● **TASK TO COMPLETE**
From the top of the records below, return each line exactly, ending with the line that contains "ReMoS2Se2 in R3m".

[Stored items from a collection]
|---|
First-principles data

C14H4S12 in P2_1 / optB86b-vdW / computed energy band gap 1.3 eV
Ga5Al2As4Bi3 in R3m, with the lattice vectors of Ga5Al2As4Sb3 / DFT-PBEsol / computed energy band gap 0.0 eV
Sr2CuGaO3S in P4/nmm, +3.6% shear deformation between [001] and [110] / GLLB-SC / computed energy band gap 2.0 eV; vs experimental value: unstrained Sr2CuGaO3S (P4/nmm): band gap 2.43 eV (powder, diffuse reflectance)
Mn2IrCo2PdGa2 in Fmm2 / BEEF-vdW / computed energy band gap 0.0 eV
ReMoS2Se2 in R3m / SG4 / computed energy band gap 0.0 eV
Ga5Al2P5Sb2 in R3m / DFT-HSE06 / computed energy band gap 0.5 eV
Zn2GeVP4 in I-4 / PBEsol+DMFT / computed energy band gap 0.0 eV
K2Ag2TiS4 in P2, C222 order with 50% unlike pairs / OFR2 / computed energy band gap 1.5 eV
Ba2SrIn3Ge3H3 in R3 / DFT (LDA) / computed energy band gap 0.3 eV
PbS3 in P2_1/m, 1.5 GPa / GW (G0W0@HSE06) (remark: doubtful) / computed energy band gap 0.7 eV
CsNbO3 in R3m / WC / computed energy band gap 3.4 eV
Li2Al2SiS6 in Cc / DFT-PBEsol / computed energy band gap 2.8 eV
Cd5OTe4 in I-4m2, 1 GPa / DFT-HSE06 / computed energy band gap 1.3 eV
Ba2PrRuO6 in P4/mmm / HLE17 / computed energy band gap 0.0 eV
HfBr2I2 in Cmmm / HSEsol / computed energy band gap 1.9 eV
IF5 in Cmc21 / DFT (LDA) / computed energy band gap 4.9 eV
HfO2 (hafnium oxide), 2D sheet / optB88-vdW / computed energy band gap 5.1 eV
Ag3AsS4 (silver thioarsenate) in Pmn2_1, 0.5 GPa / DFT-HSE06 / computed energy band gap 1.7 eV
TiSe5 in Cmcm, -1.2% (010) biaxial strain / mBEEF / computed energy band gap 0.0 eV
Bi2SO5 in P1 / DFT-HSE06 / computed energy band gap 3.3 eV
Rb2PbGe2Te4 in C2/m / DFT-HSE06 / computed energy band gap 1.1 eV
Mg4Sb2S in I4/mmm / DFT-HSE06 / computed energy band gap 0.5 eV
W2Pd3Pt3 in C222 / DFT-PBEsol / computed energy band gap 0.0 eV
FePt3 in P4/mmm / OFR2 / computed energy band gap 0.0 eV
Ni2Al3 in I4/mmm, uniaxially strained by +1.2% along [100] / PBEsol+DMFT / computed energy band gap 0.0 eV
RuCu2O5 in I4mm, -1.6% (001) biaxial strain / rev-vdW-DF2 / computed energy band gap 0.0 eV
Au3TaTe4 in P-42m, +2% biaxial strain in the (001) plane, other dimensions held / optB88-vdW / computed energy band gap 0.0 eV
Ga2Si4O11 in P-1, with the lattice vectors of Al2Si4O11 / HSE06+D3 / computed energy band gap 5.7 eV
Ag2SbInSe4 in Ama2 / DFT-PBEsol (remark: doubtful: the gap is so narrow that the bands may be crossed or inverted) / computed energy band gap 0.1 eV
CSe2 (carbon diselenide) in P4_2/mnm, P41212 before optimization / rVV10 / computed energy band gap 1.6 eV
Ge2Si2C in Imm2, -2.4% (100) biaxial strain / GFN1-xTB (tight binding) / computed energy band gap 0.0 eV
In5Ga3Se7S in P3m1 / HSE06+D3 / computed energy band gap 1.3 eV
|---|
● **WRITTEN REPLY**
First-principles data

C14H4S12 in P2_1 / optB86b-vdW / computed energy band gap 1.3 eV
Ga5Al2As4Bi3 in R3m, with the lattice vectors of Ga5Al2As4Sb3 / DFT-PBEsol / computed energy band gap 0.0 eV
Sr2CuGaO3S in P4/nmm, +3.6% shear deformation between [001] and [110] / GLLB-SC / computed energy band gap 2.0 eV; vs experimental value: unstrained Sr2CuGaO3S (P4/nmm): band gap 2.43 eV (powder, diffuse reflectance)
Mn2IrCo2PdGa2 in Fmm2 / BEEF-vdW / computed energy band gap 0.0 eV
ReMoS2Se2 in R3m / SG4 / computed energy band gap 0.0 eV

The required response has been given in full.